The meditation practice of taking refuge is not as complex as many Vajrayana practices. It first appears simple and doable. But, as we get deeper into taking refuge, instead of becoming easier, as might be expected, greater levels of letting go and surrendering are required. This is good. It's the maturing of our mindstream. 

Practicing refuge is calming and illuminating. The calmer we become, the more likely we will notice our true nature and develop our understandings. Relatively and ultimately, refuge is our best friend, especially in the modern world, where there seems to be little time and also desire for intensive practice. 

Refuge can be our only practice and entire path!

However, if it's regarded only as a beginner's practice or a preliminary, we'll soon fall into a formulaic practice and short-change ourselves.

When we take refuge, the power of mis-knowing and ignorance can be temporarily suspended and we can immediately begin glimpsing and recognizing the wisdom field of our true nature.

Refuge itself is not a preliminary. When it's called a preliminary in sadhana texts, it means that we must do this practice (and do it fairly well) before proceeding further. It doesn't mean that refuge is lesser compared to what follows. And so, the quality of our refuge practice is serious business—a pretty accurate predictor of what we'll be able to do with other practices such as bodhicitta, visualization, and so forth, not to mention the vibe we're able to bring to our daily lives that impacts everyone and the world!

The Refuge Metaphors


 In requiring that we set aside our usual stuff, if only for a few minutes, practicing refuge can quickly lead to more evolved, larger states of being.

In practicing refuge, it's necessary to understand what is known as the sources of refuge, such as the Three Jewels and Three Sources. Not truly external or even real in a conventional sense, the sources of refuge are expressions of vajrayana's skillful means. They can be understood as spiritual metaphors or code for what cannot be well expressed otherwise.
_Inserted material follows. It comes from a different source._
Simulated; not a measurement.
{"formula": "Y2NiCuC", "space_group": "P4/mmm", "property": "optical response and colour of a metal", "method": {"name": "r²SCAN", "program": "dft", "known_error": "In our tests on 21 metals, its reflectance near 633 nm missed the measured one by 4 percentage points in the median, but by 19 to 28 in copper, TiN and AuAl₂, and in an earlier test by 38 in VN."}, "notes": ["The spectrum is that of independent particles, without local fields or spin–orbit coupling. The free electrons' damping isn't calculated, but taken as 0.1 eV. The transitions between bands are smeared by 0.1 eV, and their lifetimes, which would smooth peaks and dips, are left out.", "A reflectance is a flat surface's at normal incidence, and the colour is that of its mirror reflection in daylight. They and ε are means over polarisations. The film is free-standing and has that mean ε, and the sunlight is AM1.5G. The sphere is far smaller than the wavelength, and a value for a range is a mean over photon energy. The dip is the lowest clear local minimum from 390 to 750 nm, and its place is only rough.", "r²SCAN puts the filled d bands of Cu too high, so any transitions from them begin too low, in a true metal by some tenths of an eV.", "The lowest plasmon is taken as the first energy at which ε₁ rises through zero with an ε₂ under 2, or under 5 if that zero is sharp. The strongest peak of energy loss can lie far higher. Over 8 eV ε₁ often grazes zero, so the plasmon can be many eV wide, and another zero could have counted. Its energy hasn't been tested against measurement."], "values": {"unscreened_plasma_energy_of_free_electrons_eV": 4.42, "least_unscreened_plasma_energy_over_polarisations_eV": 3.81, "polarisation_of_plasmon_and_onset": "along c", "lowest_plasmon_eV": 13.66, "interband_onset_eV": null, "reflectance_percent": {"450 nm": 49, "550 nm": 46, "633 nm": 46, "650 nm": 47}, "permittivity_at_633_nm": {"ε1": 1.6, "ε2": 13}, "dip_in_reflectance": {"wavelength_nm": 590, "reflectance_percent": 45}, "interband_ε2": {"0.5 eV": 36, "0.75 eV": 26, "1 eV": 20, "1.25 eV": 16, "1.5 eV": 13, "2 eV": 13, "3 eV": 8.9, "5 eV": 6.5}, "colour_CIELAB": {"L*": 73, "a*": 1, "b*": -3, "C*": 3}, "sunlight_absorbed_by_an_opaque_piece_percent": 47, "daylight_through_a_10_nm_film_percent": 33, "width_of_hyperbolic_range_eV": 0.0, "absorption_of_a_small_sphere_in_water_um2_per_um3": {"400 to 700 nm": 20, "700 to 1350 nm": 8.4}, "mean_interband_ε2_from_800_to_2500_nm": 21}, "structure": {"cell": {"a": 4.943, "c": 3.612}, "sites": [["Y", "2e", 0, 0.5, 0.5], ["Ni", "1a", 0, 0, 0], ["Cu", "1c", 0.5, 0.5, 0], ["C", "1b", 0, 0, 0.5]], "relaxed_in": "r²SCAN", "starting_structure": "a calculated one from the Alexandria database"}, "ground_state": {"method": "r²SCAN", "program": "dft", "energy_above_hull_meV_per_atom": 57, "magnetic_order": "none"}, "notes_on_the_results": {"notes": ["The free electrons' plasma energy is 4.42 eV (3.8 across c and 5.4 along c). The plasmon is given for light polarised along c, where the crystal conducts best. That polarisation's ε₁ first rises through zero at 6.29 eV, but with an ε₂ of 3.1 that is too damped to count as a plasmon. With such a loss a zero counts only if its width is under a fifth of its energy, and this one's width is 1.69 eV. The lowest zero that is sharp, or has little loss, is the plasmon at 13.66 eV.", "For light polarised along c, the ε₂ of the transitions between bands is already over 1 at 0.3 eV, the lowest energy that is looked at, so no onset is given. A clear window, in which it stays under 1 just above the plasmon, is looked for only where the plasmon lies under 5 eV.", "At 633 nm, by axis, ε is 4.1 + 14i across c and −3.5 + 11i along c. Depending on the polarisation, it reflects 43% across c and 52% along c, a contrast of 9 points.", "The absorption of a small sphere of it in water has no strong, clear peak between 0.5 and 5 eV, but rises to 72 μm² per μm³ by 5 eV. The sphere's plasmon needs ε₁ near −3.5 and a small ε₂.", "From 1.36 eV to 2.89 eV, ε₁ is negative for one polarisation and positive for another, and that is the widest of several such stretches. But to count as hyperbolic it has to be larger in size than ε₂ in both, and no such range is 0.05 eV wide. Within that stretch it comes nearest at 1.76 eV, where ε is 4.9 + 12i across c and −7.5 + 13i along c."]}, "run_times": {"this_property": ["r²SCAN single point with independent-particle optics (5 atoms, 686 k-points, 75 bands, k·p interpolation between the k-points): 43 s on 4 vCPUs (AMD EPYC)."]}}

The sources of refuge are usually classified as outer, inner, secret and ultimate.

When protection from worldly or eternal imbalances is needed, we can take refuge in the Three Jewels, reaching out with faith to the buddhas, their teachings and exemplars. This approach is healing and inspirational.

When protection from our own internal imbalances is needed, we can take refuge in the Three Roots, reaching out with devotion to our spiritual masters, human and transcendent; to the meditation deities who mirror our true nature; and to the invincible dakinis who, in their wisdom, accomplish everything effortlessly. This approach advances our meditative experience and the insight into nonconceptuality.

When what's needed is protection from that which is larger than life itself, we can turn to the three dimensions of enlightened being: dharmakaya’s great emptiness that pervades everything, material and immaterial; sambhogakaya’s displays of enlightened universes; and nirmanakaya’s nondual compassion that never fails.

And when we are not so much in need of protection—this is a good time to be attentive to the three wisdoms of our true nature’s innate awareness: its essence of emptiness, its nature of lucidity, and its capacity for nondual compassion. With this refuge, we realize inseparability. Fragmentation and ignorance are no more.

My point is that in practicing refuge, we are training in the complete path of the inner tantras. 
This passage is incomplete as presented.